A man walks into a bar followed by a rabbi, a clown, and a penguin wearing a tu-tu. They order a drink ... the bartender looks at them and says "What, is this some kind of a joke?"

Words to live by: I'd rather have a free bottle in front of me than a pre-frontal lobotomy

A man gets sent to hell. When he arrives there he is met by a well dressed doorman who guides him towards a magnificent ballroom filled with vintage wines and brandys and gorgeous women. He walks over to a table with a man sitting at it ... the guy is sobbing. The new arrival asks him why he is sobbing, this is as close to heaven as he could ever imagine -- not the endless enduring torture he expected. The crying man looks up at him and crys out in between sobs "Oh this is hell allright. All the bottles got holes in them, and the women don't". The new arrival sat down and started crying too.

A man is hiking up a mountain in Scotland following a beautiful, young, female hiking guide. They stop on the side of the mountain to take in the beautiful scenery when a sudden gust of air blows the ladies skirt up over her head. "Airy, ain't it" the man says. "well, what you espect it to be, bald" she replies.

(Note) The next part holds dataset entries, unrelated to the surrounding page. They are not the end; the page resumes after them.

Formula, Space group, Functional, Predicted absorption edge offset above E_g [eV]
Ni2P2O7, P-1, ML-r2SCAN+U shifted to the HSE06 gap, 0.08
triclinic Li4 Mn5 O10, No. 2, ML-r2SCAN+U shifted to the HSE06 gap, 0.19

Values estimated by a neural network for possibly hypothetical materials (not simulated directly).

Compound; Symmetry; Functional; Result
MnTaY2Si2; P-4m2; ML-r²SCAN; ε2 at 2 eV excluding the intraband (Drude) term 16.5
BaMgAs; C2/m; ML-r²SCAN+rVV10; theoretical density 4.29 g/cm^3
V2SeO8; Cmm2; ML-r²SCAN+rVV10 shifted to the HSE06 gap; direct-transition absorption coefficient α(589 nm) 0.0 per μm
FrTlCl3; Pm-3m; ML-r²SCAN+rVV10; E_form (SOC) -1.55 eV per atom
GeSi3Te6; R-3; ML-HSE06+D3; theoretical density 5.07 g/cm^3
AgPdSr; C2/m; ML-r²SCAN; root mean square (RMS) electron velocity on the Fermi surface 6.84 ×10⁵ m/s
Ni3CoGe8; Pm-3m; ML-r²SCAN; Debye temperature from the mean phonon frequency 333 K
P21/c Pt5Se4(001) on P21/c ZrO2(111); -; ML-r²SCAN+rVV10; shortest nearest-neighbour distance across the interface 2.08 Å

Neural-network predictions (not first-principles results)

ML-r2SCAN meta-GGA run on RhV₂Nb (Ama2) finished: phonon free energy F_ph(1000 K) = -334 meV atom⁻¹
- FrTlAg2S2 (space group P-3m1): ML-r2SCAN+rVV10 hole mass 0.63 m_e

# Machine-learning estimates for possibly hypothetical materials

Crystal & Space group & Case & Functional & Phonon thermal conductivity [W/m·K] \\
\hline
CdSb$_{2}$F$_{12}$ & P-1 & at 300 K & ML-r2SCAN+rVV10 & 0.99 \\
Ni2V2O7 & P-1 & at 300 K & ML-r²SCAN & 4.8 \\
GeCO$_{4}$ & P-4b2 & at 300 K & ML-r²SCAN & 9.5 \\
SrCu(SeO$_{4}$)$_{2}$ & P-1 & at 300 K & ML-r²SCAN & 1.53 \\
SAsP & C2 & at 300 K & ML-r²SCAN & 5.2 \\
ScTaO$_{4}$ (scandium tantalate) & I4$_{1}$md & at 300 K & ML-r²SCAN & 9.2 \\
Na6Ca6Al3In7Sb16 & P63mc & at 300 K & ML-r²SCAN & 0.71 \\
Zr$_{2}$TiN$_{4}$ & R-3m & at 300 K & ML-r²SCAN & 4.8 \\
ZnMn(CO$_{3}$)$_{2}$ & P-6m2 & at 300 K & ML-r2SCAN+U & 3.9 \\
KLiAlInSi4O12 & P21/c & at 300 K & ML-r²SCAN & 2.80 \\
MgAl$_{2}$TeS$_{3}$ & P1 & at 300 K & ML-r2SCAN+rVV10 & 8.0 \\
BaK2CuO5 & Cm & at 300 K & ML-r2SCAN+U & 1.29 \\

hexagonal Pt<sub>2</sub>Ni<sub>3</sub> [P6<sub>3</sub>/mmc] by ML-DFT (r2SCAN) → ħω_p 5.95 eV
tetragonal Be<sub>15</sub>Sb<sub>4</sub>As<sub>6</sub> [P4<sub>2</sub>/nmc] by ML-G0W0 with spin-orbit coupling → predicted band gap 0.99 eV
orthorhombic Mg<sub>4</sub>Ag<sub>2</sub>Ge<sub>3</sub> [Cmmm] by ML-DFT (r2SCAN) → formation energy -0.09 eV atom⁻¹
(110)-oriented cubic K<sub>2</sub>PbF<sub>6</sub> surface [Fm-3m], from the bulk band edges by ML-hybrid DFT (HSE06) → ionization potential 10.78 eV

The town flooded, and most of the towspeople have fled to the safety of a nearby hilltop. The sit there disconsolantly peering down at the lake where their homes used to be. Suddenly the people notice a straw hat ... it moves about 50' one direction, then does a 180 turn and heads back the other ... often moving against the curent. After watching this strange behavior for about 10 minutes someone finally asks, "I wonder what makes that durned hat act so strange", whereupon a soggy young hillbilly replies "Well, I ain't quite sher, but grandpappy was saying come hell or high water he was going to mow the lawn today!"